Copy out, from the data, each line containing the string "pressure".

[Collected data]

==*==

Computed values

formula; space group; system; experimental value; method; result
h-boron nitride; P6_3/mmc; +1% biaxial strain in the (0001) plane; "unstrained BN (hexagonal, P63/mmc): density 2.255 g/cm³ (293 K); unstrained BN (hexagonal, graphite type, P63/mmc): a = 2.51, c = 6.69 Å (298 K)"; r²SCAN+rVV10; "length of lattice vector a 2.526 Å; lattice parameter c 6.545 Å; crystallographic density D_x 2.278 g/cm3; average nearest-neighbor distance 1.459 Å; shortest B nearest-neighbour distance 1.459 Å; first-shell B bond distance (max.) 1.459 Å"
LiLaAg2; P4/mmm; -; -; DFT (PBEsol); "length of lattice vector a 5.195 Å; lattice parameter c 3.308 Å; crystallographic density D_x 6.724 g/cm3; average nearest-neighbor distance 3.080 Å; shortest La nearest-neighbour distance 3.080 Å; first-shell La bond distance (max.) 3.674 Å"
Cd3Ga2O6; R3m; -; -; DFT (PBEsol); "length of lattice vector a 3.331 Å; lattice parameter c 45.44 Å; crystallographic density D_x 6.534 g/cm3; average nearest-neighbor distance 2.067 Å"
Ag2TaNbO6; R3; +1.5% biaxial strain in the (0001) plane; -; DFT (PBEsol); "length of lattice vector a 5.561 Å; lattice parameter c 13.60 Å; crystallographic density D_x 8.011 g/cm3; average nearest-neighbor distance 2.030 Å; shortest Nb nearest-neighbour distance 1.931 Å; first-shell Nb bond distance (max.) 2.072 Å"
VO; I4/mmm; at 2 GPa; VO (rock-salt, Fm-3m) at ambient pressure: density 5.6 g/cm³ (stoichiometric VO1.00 with many lattice vacancies, pycnometry); DFT (PBE); "length of lattice vector a 3.012 Å; lattice parameter c 4.245 Å; crystallographic density D_x 5.773 g/cm3; average nearest-neighbor distance 2.123 Å; shortest O nearest-neighbour distance 2.123 Å; first-shell O bond distance (max.) 2.130 Å"
YAl5N6; P3m1; -; -; DFT (PBE); "length of lattice vector a 3.222 Å; lattice parameter c 15.73 Å; crystallographic density D_x 3.614 g/cm3; average nearest-neighbor distance 1.933 Å; shortest Y nearest-neighbour distance 2.118 Å; first-shell Y bond distance (max.) 2.358 Å"
AuSbS2; P4mm; +2.4% uniaxial strain along [110]; -; PBE+D3(BJ); "length of lattice vector a 4.925 Å; lattice parameter c 3.580 Å; crystallographic density D_x 7.325 g/cm3; average nearest-neighbor distance 2.527 Å; shortest Sb nearest-neighbour distance 2.701 Å; first-shell Sb bond distance (max.) 2.701 Å"
baddeleyite-type TaNO; -; -0.8% biaxial strain in the (010) plane; TaNO (baddeleyite (monoclinic), P21/c): a = 4.967, b = 5.035, c = 5.183 Å (300 K, powder XRD, on the paper's own axes); DFT (LDA); "length of lattice vector a 4.890 Å; b-axis length 5.032 Å; lattice parameter c 5.109 Å; crystallographic density D_x 11.31 g/cm3; average nearest-neighbor distance 2.014 Å; shortest N nearest-neighbour distance 2.036 Å"
MoRe; Cmm2; -; -; DFT (PBE); "length of lattice vector a 3.136 Å; b-axis length 4.425 Å; lattice parameter c 13.32 Å; crystallographic density D_x 15.21 g/cm3; average nearest-neighbor distance 2.708 Å; shortest Mo nearest-neighbour distance 2.712 Å"
Fe3Ni2; P4/mmm; +1% biaxial strain in the (001) plane; -; DFT (PBEsol); "length of lattice vector a 2.466 Å; lattice parameter c 17.94 Å; crystallographic density D_x 8.670 g/cm3; average nearest-neighbor distance 2.466 Å; shortest Fe nearest-neighbour distance 2.466 Å; first-shell Fe bond distance (max.) 2.582 Å"
La2YLuO6; Pm; -; -; DFT (PBE); "length of lattice vector a 5.937 Å; b-axis length 3.775 Å; lattice parameter c 6.643 Å; crystallographic density D_x 7.112 g/cm3; average nearest-neighbor distance 2.268 Å; conventional-cell β 90.76 °"
ordered PtSb0.5As0.5; P-6m2; +2% biaxial strain in the (0001) plane; -; DFT (PBEsol); "length of lattice vector a 4.114 Å; lattice parameter c 5.364 Å; crystallographic density D_x 12.40 g/cm3; average nearest-neighbor distance 2.680 Å; shortest As nearest-neighbour distance 2.715 Å; first-shell As bond distance (max.) 2.715 Å"
HfMoO5; Pm; -1.5% uniaxial strain along [100]; -; DFT (PBE); "length of lattice vector a 3.905 Å; b-axis length 3.799 Å; lattice parameter c 6.609 Å; crystallographic density D_x 6.078 g/cm3; average nearest-neighbor distance 1.891 Å; shortest Mo nearest-neighbour distance 1.772 Å"
B27 titanium monosilicide; -; -; a = 6.55, b = 3.64, c = 4.99 Å (published cell of synthetic TiSi, on the paper's own axes), density 4.21 g/cm³ (X-ray); DFT (r2SCAN); "length of lattice vector a 6.511 Å; b-axis length 3.633 Å; lattice parameter c 4.991 Å; crystallographic density D_x 4.273 g/cm3; average nearest-neighbor distance 2.476 Å; shortest Si nearest-neighbour distance 2.390 Å"
NaLiNi2O3; P2_12_12_1; -; -; PBE+U; "length of lattice vector a 6.075 Å; b-axis length 6.115 Å; lattice parameter c 8.700 Å"
TiTaAlC; P-3m1; -1.5% biaxial strain in the (0001) plane; -; DFT (PBEsol); "length of lattice vector a 3.012 Å; lattice parameter c 13.88 Å; crystallographic density D_x 8.154 g/cm3; average nearest-neighbor distance 2.301 Å; shortest Ta nearest-neighbour distance 2.150 Å; first-shell Ta bond distance (max.) 2.150 Å"
2H-WSSe; -; at 1 GPa; -; r²SCAN+D3(BJ); "length of lattice vector a 3.223 Å; lattice parameter c 12.53 Å; crystallographic density D_x 8.685 g/cm3; average nearest-neighbor distance 2.446 Å; mean distance d_avg of the 6 nearest atoms from the W site 2.465 Å"
Sc2Ru3Ni3C2; P-4m2; -2% biaxial strain in the (001) plane; -; DFT (PBE); "length of lattice vector a 3.893 Å; lattice parameter c 8.127 Å; crystallographic density D_x 7.998 g/cm3; average nearest-neighbor distance 2.122 Å; shortest Ru nearest-neighbour distance 1.950 Å; first-shell Ru bond distance (max.) 2.136 Å"
FeZnSSe; Cm; +2.4% biaxial strain in the (001) plane; -; DFT (PBE); "length of lattice vector a 6.871 Å; b-axis length 4.020 Å; lattice parameter c 6.654 Å; crystallographic density D_x 4.446 g/cm3; average nearest-neighbor distance 2.380 Å; shortest S nearest-neighbour distance 2.342 Å"
Cu3FeSi4; R3; at 5 GPa; -; DFT (PBE); "length of lattice vector a 6.673 Å; lattice parameter c 7.515 Å; crystallographic density D_x 6.169 g/cm3; average nearest-neighbor distance 2.398 Å; shortest Fe nearest-neighbour distance 2.362 Å; first-shell Fe bond distance (max.) 2.821 Å"
Pb2SeCTe5; P3m1; at 2 GPa; -; rev-vdW-DF2; "length of lattice vector a 4.106 Å; lattice parameter c 16.91 Å; crystallographic density D_x 7.693 g/cm3; average nearest-neighbor distance 2.874 Å"
trisodium antimonate; P-43n; -2% biaxial strain in the (111) plane; -; DFT (r2SCAN); "length of lattice vector a 6.170 Å; crystallographic density D_x 3.607 g/cm3; average nearest-neighbor distance 2.048 Å; shortest Sb nearest-neighbour distance 1.891 Å; first-shell Sb bond distance (max.) 1.892 Å"
Y3AlO6; Cm; -2.4% biaxial strain in the (001) plane; -; DFT (PBEsol); "length of lattice vector a 12.88 Å; b-axis length 3.374 Å; lattice parameter c 6.167 Å; crystallographic density D_x 4.830 g/cm3; average nearest-neighbor distance 2.002 Å; shortest Y nearest-neighbour distance 2.117 Å"
CaGa2P2; P6_3/mmc; +2.4% biaxial strain in the (0001) plane; unstrained CaGa2P2 (hexagonal, P63/mmc): a = 3.824, c = 16.393 Å (single crystal, 200 K), density 3.853 g/cm³ (single crystal, 200 K, X-ray density); DFT (PBE); "length of lattice vector a 3.962 Å; lattice parameter c 16.33 Å; crystallographic density D_x 3.611 g/cm3; average nearest-neighbor distance 2.577 Å; shortest Ca nearest-neighbour distance 2.953 Å; first-shell Ca bond distance (max.) 2.953 Å"
NaLiSbNbS6; R3; +4.5% uniaxial strain along [0001]; -; DFT (PBE); "length of lattice vector a 6.354 Å; lattice parameter c 22.73 Å; crystallographic density D_x 2.739 g/cm3; average nearest-neighbor distance 2.498 Å; shortest S nearest-neighbour distance 2.361 Å; first-shell S bond distance (max.) 3.081 Å"
SmCr2Mn5C2; Cmmm; -; -; DFT (PBE); "length of lattice vector a 12.32 Å; b-axis length 13.25 Å; lattice parameter c 2.783 Å"
Ti2Sn2S7Se; P3m1; -; -; PBE+D3(BJ); "length of lattice vector a 3.541 Å; lattice parameter c 23.17 Å; crystallographic density D_x 4.202 g/cm3; average nearest-neighbor distance 2.506 Å; shortest Ti nearest-neighbour distance 2.419 Å; first-shell Ti bond distance (max.) 2.592 Å"
PrNi12C6; R-3m; -; -; DFT (PBE); "length of lattice vector a 9.365 Å; lattice parameter c 7.468 Å"
ordered PtSe1.25Te0.75; P3m1; +2% uniaxial strain along [1-100]; -; PBE+D3(BJ); "length of lattice vector a 3.939 Å; lattice parameter c 19.39 Å; crystallographic density D_x 10.06 g/cm3; average nearest-neighbor distance 2.594 Å; shortest Te nearest-neighbour distance 2.639 Å; first-shell Te bond distance (max.) 2.685 Å"
Sn2Sb2Se5; Cm; +2.4% biaxial strain in the (001) plane; -; DFT (PBEsol); "length of lattice vector a 13.31 Å; b-axis length 5.950 Å; lattice parameter c 9.335 Å; crystallographic density D_x 5.698 g/cm3; average nearest-neighbor distance 2.763 Å; shortest Se nearest-neighbour distance 2.702 Å"
β-tin(IV) nitride; -; -3% uniaxial strain along [0001]; unstrained Sn3N4 (γ, spinel, Fd-3m): density 7.42 g/cm³; DFT (PBE); "length of lattice vector a 9.009 Å; lattice parameter c 3.367 Å; crystallographic density D_x 5.783 g/cm3; average nearest-neighbor distance 2.039 Å; shortest N nearest-neighbour distance 2.037 Å; first-shell N bond distance (max.) 2.075 Å"
B2 YCu; -; at 1 GPa; YCu (Pm-3m) at ambient pressure: a = 3.477 Å (300 K); DFT (PBEsol); "length of lattice vector a 3.411 Å; crystallographic density D_x 6.381 g/cm3; average nearest-neighbor distance 2.954 Å; shortest Cu nearest-neighbour distance 2.954 Å; first-shell Cu bond distance (max.) 2.954 Å; volumetric strain -1.235 %"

==*==

Response:
VO; I4/mmm; at 2 GPa; VO (rock-salt, Fm-3m) at ambient pressure: density 5.6 g/cm³ (stoichiometric VO1.00 with many lattice vacancies, pycnometry); DFT (PBE); "length of lattice vector a 3.012 Å; lattice parameter c 4.245 Å; crystallographic density D_x 5.773 g/cm3; average nearest-neighbor distance 2.123 Å; shortest O nearest-neighbour distance 2.123 Å; first-shell O bond distance (max.) 2.130 Å"
B2 YCu; -; at 1 GPa; YCu (Pm-3m) at ambient pressure: a = 3.477 Å (300 K); DFT (PBEsol); "length of lattice vector a 3.411 Å; crystallographic density D_x 6.381 g/cm3; average nearest-neighbor distance 2.954 Å; shortest Cu nearest-neighbour distance 2.954 Å; first-shell Cu bond distance (max.) 2.954 Å; volumetric strain -1.235 %"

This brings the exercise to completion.